At 840, the instruction determined at 830 is executed. This can include: at 850 adjusting an operating mode or an operating parameter of the transport climate control system according to a cargo recognized from the analyzed image data or a logistic planning and distribution system; at 860 recommending repositioning of a cargo recognized from the analyzed image data within the climate controlled space; and/or at 870 transmitting a notification of a door being opened or closed, a mismatch, or an unsecured item. A mismatch can be a difference between a required environmental condition and a current environment condition around the cargo. The required environmental condition can be determined based on the type of cargo, for example, detected and determined by the vision system. The current environment condition around the cargo can be detected, for example, by environment condition sensors disposed within the climate controlled space. The unsecured items can be detected by the lack of a securement or visual aid(s) associated with a securement near or on a securable item, such as a pallet or a pallet jack. In some embodiments, the notification can include one or more pictorial or textual messages on a user interface and/or one or more operating instructions to automatically control one or more of the transport unit devices.

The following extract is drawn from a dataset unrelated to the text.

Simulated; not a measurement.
{"formula": "BaGa2Al", "space_group": "Pnma", "property": "electric field gradients and quadrupole couplings", "method": {"name": "r²SCAN", "program": "dft", "known_error": "In our tests on 74 crystals, 83 quadrupole couplings of various elements lay typically 10% from the measured ones, and within 25% four times in five, though small ones can be far off."}, "notes": ["The gradients are for atoms at rest. Vzz is the tensor's principal value of largest size. A coupling is the size of eQVzz/h, for the isotope's tabulated quadrupole moment Q (Stone, IAEA, INDC(NDS)-0833, 2021). A site's number counts its element's sites in the structure's order."], "values": {"sites": {"Ba1": {"Vzz_1e21_V_per_m2": 2.76, "asymmetry": 0.36, "isotope": "137Ba", "quadrupole_coupling_size_MHz": 15.7, "highest_NQR_line_MHz": 8.04}, "Ba2": {"Vzz_1e21_V_per_m2": 4.1, "asymmetry": 0.66, "isotope": "137Ba", "quadrupole_coupling_size_MHz": 23.4, "highest_NQR_line_MHz": 12.5}, "Ga1": {"Vzz_1e21_V_per_m2": 4.68, "asymmetry": 0.78, "isotope": "69Ga", "quadrupole_coupling_size_MHz": 19.4, "highest_NQR_line_MHz": 10.6}, "Ga2": {"Vzz_1e21_V_per_m2": 3.23, "asymmetry": 0.35, "isotope": "69Ga", "quadrupole_coupling_size_MHz": 13.3, "highest_NQR_line_MHz": 6.81}, "Ga3": {"Vzz_1e21_V_per_m2": -4.12, "asymmetry": 0.3, "isotope": "69Ga", "quadrupole_coupling_size_MHz": 17.0, "highest_NQR_line_MHz": 8.65}, "Ga4": {"Vzz_1e21_V_per_m2": 3.02, "asymmetry": 0.16, "isotope": "69Ga", "quadrupole_coupling_size_MHz": 12.5, "highest_NQR_line_MHz": 6.27}, "Al1": {"Vzz_1e21_V_per_m2": -1.56, "asymmetry": 0.56, "Vzz_axis": "at 45° to its shortest bond (to Ga)", "isotope": "27Al", "quadrupole_coupling_size_MHz": 5.54, "highest_NQR_line_MHz": 1.58}, "Al2": {"Vzz_1e21_V_per_m2": -0.94, "asymmetry": 0.08, "Vzz_axis": "at 48° to its shortest bond (to Ga)", "isotope": "27Al", "quadrupole_coupling_size_MHz": 3.34, "highest_NQR_line_MHz": 1.0}}}, "structure": {"cell": {"a": 15.354, "b": 4.39, "c": 11.814}, "sites": [["Ba", "4c", 0.0602, 0.25, 0.2491], ["Ba", "4c", 0.297, 0.25, 0.0251], ["Ga", "4c", 0.0173, 0.25, 0.5442], ["Ga", "4c", 0.1073, 0.25, 0.7276], ["Ga", "4c", 0.2752, 0.25, 0.7408], ["Ga", "4c", 0.3734, 0.25, 0.5354], ["Al", "4c", 0.0555, 0.25, 0.9441], ["Al", "4c", 0.3146, 0.25, 0.3227]], "relaxed_in": "r²SCAN", "starting_structure": "a calculated one from the Alexandria database"}, "ground_state": {"method": "r²SCAN", "program": "dft", "energy_above_hull_meV_per_atom": 26, "magnetic_order": "none"}, "notes_on_the_results": {"notes": ["By Löwdin's projections, Al1's p orbital along the axis of Vzz holds 0.72 electrons, and the two across it 0.61 each on average; Al2's p orbital along the axis of Vzz holds 0.71 electrons, and the two across it 0.64 each on average. These counts move charge from anions to cations, so they compare only between sites with like neighbours, and to about 0.03 electron. In our tests an imbalance of under 0.2 electron followed the gradient poorly.", "At Ba1, Ba2, Ga1, Ga2, Ga3 and Ga4, a coarser mesh of k-points may change the gradient by up to a quarter, or by 0.04 × 10²¹ V/m² where it is small."]}, "run_times": {"this_property": ["r²SCAN single point with electric field gradients, 2 runs (32 atoms): 19 s (72 k-points) and 37 s (144 k-points) on 16 vCPUs.", "r²SCAN single point (32 atoms, 144 k-points): 53 s on 16 vCPUs (Intel Xeon).", "Together these used 29 vCPU-minutes."]}}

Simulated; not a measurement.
{"formula": "SnBr4", "space_group": "P2_1/c", "property": "electric field gradients and quadrupole couplings", "method": {"name": "r²SCAN+rVV10", "program": "dft", "known_error": "In our tests on 74 crystals, 83 quadrupole couplings of various elements lay typically 10% from the measured ones, and within 25% four times in five, though small ones can be far off."}, "notes": ["The gradients are for atoms at rest. Vzz is the tensor's principal value of largest size. A coupling is the size of eQVzz/h, for the isotope's tabulated quadrupole moment Q (Stone, IAEA, INDC(NDS)-0833, 2021). A site's number counts its element's sites in the structure's order.", "Spin–orbit coupling is left out, which can move the gradients at and beside Sn. In our tests it moved some heavy elements' by next to nothing, and Bi's in Bi₂Se₃ by over half.", "The remaining notes are on the crystal's structure and ground state.", "In a crystal of molecules, the gap in r²SCAN+rVV10 was typically 35 to 45% narrower than by G₀W₀ in our tests.", "With spin–orbit coupling a gap in r²SCAN+rVV10 is usually too narrow, so it needn't be nearer the real one than the gap without."], "caution": "Some of these results are doubtful; see the notes after them.", "structure": {"cell": {"a": 10.202, "b": 6.887, "c": 10.314, "beta": 101.89}, "sites": [["Sn", "4e", 0.2528, 0.08, 0.1292], ["Br", "4e", 0.0632, 0.5879, 0.6932], ["Br", "4e", 0.187, 0.0842, 0.5676], ["Br", "4e", 0.3126, 0.5907, 0.4409], ["Br", "4e", 0.4445, 0.0767, 0.3178]], "relaxed_in": "r²SCAN+rVV10", "starting_structure": "a measured one from the Crystallography Open Database"}, "values": {"sites": {"Sn": {"Vzz_1e21_V_per_m2": -0.61, "asymmetry": 0.85}, "Br1": {"Vzz_1e21_V_per_m2": 53.2, "asymmetry": 0.0, "Vzz_axis": "towards a neighbouring Sn", "isotope": "79Br", "quadrupole_coupling_size_MHz": 397, "highest_NQR_line_MHz": 199}, "Br2": {"Vzz_1e21_V_per_m2": 54.3, "asymmetry": 0.01, "Vzz_axis": "towards a neighbouring Sn", "isotope": "79Br", "quadrupole_coupling_size_MHz": 405, "highest_NQR_line_MHz": 203}, "Br3": {"Vzz_1e21_V_per_m2": 54.5, "asymmetry": 0.03, "Vzz_axis": "towards a neighbouring Sn", "isotope": "79Br", "quadrupole_coupling_size_MHz": 407, "highest_NQR_line_MHz": 203}, "Br4": {"Vzz_1e21_V_per_m2": 54.3, "asymmetry": 0.03, "Vzz_axis": "towards a neighbouring Sn", "isotope": "79Br", "quadrupole_coupling_size_MHz": 405, "highest_NQR_line_MHz": 203}}}, "ground_state": {"method": "r²SCAN+rVV10", "program": "dft", "energy_above_hull_meV_per_atom": 0, "magnetic_order": "none"}, "notes_on_the_results": {"notes": ["By Löwdin's projections, Br2's p orbital along the axis of Vzz holds 1.45 electrons, and the two across it 1.92 each on average; Br3's p orbital along the axis of Vzz holds 1.45 electrons, and the two across it 1.92 each on average; Br4's p orbital along the axis of Vzz holds 1.45 electrons, and the two across it 1.92 each on average. These counts move charge from anions to cations, so they compare only between sites with like neighbours, and to about 0.03 electron. In our tests such counts followed large changes of a gradient, but not always those of about 10%.", "Where the asymmetry is near 1, Vzz's sign and axis say little.", "The remaining notes are on the crystal's structure and ground state.", "Its volume ends 9% smaller than in the measured structure from which it began. The calculation leaves out thermal and zero-point expansion."]}, "run_times": {"this_property": ["r²SCAN+rVV10 single point with electric field gradients (20 atoms, 54 k-points): 16 s on 16 vCPUs (AMD EPYC).", "r²SCAN+rVV10 single point (20 atoms, 54 k-points): 19 s on 16 vCPUs (AMD EPYC).", "Together these used 9.3 vCPU-minutes."]}}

At 850, adjusting an operating mode or an operating parameter can be achieved by the controller 730 receiving cargo information and/or environmental condition requirement from the visual system 710 and/or the logistic planning and distribution system 740. Adjusting the operating mode can include, for example, switching from a heating mode to a continuous or start-stop cooling mode depending on a change in the ambient environment conditions and/or environmental changes within the climate controlled space. The operating mode adjustment can include, for example, the controller 730 switching from a heating mode to a cooling mode. Adjusting the operating parameter can include changing an operating parameter settings, for example, changing a setpoint temperature from a first setpoint to a second setpoint, for example, because of a change of cargo. The operating parameter adjustment can include, for example, the controller 730 changing a temperature set point by changing a power output on a heating system.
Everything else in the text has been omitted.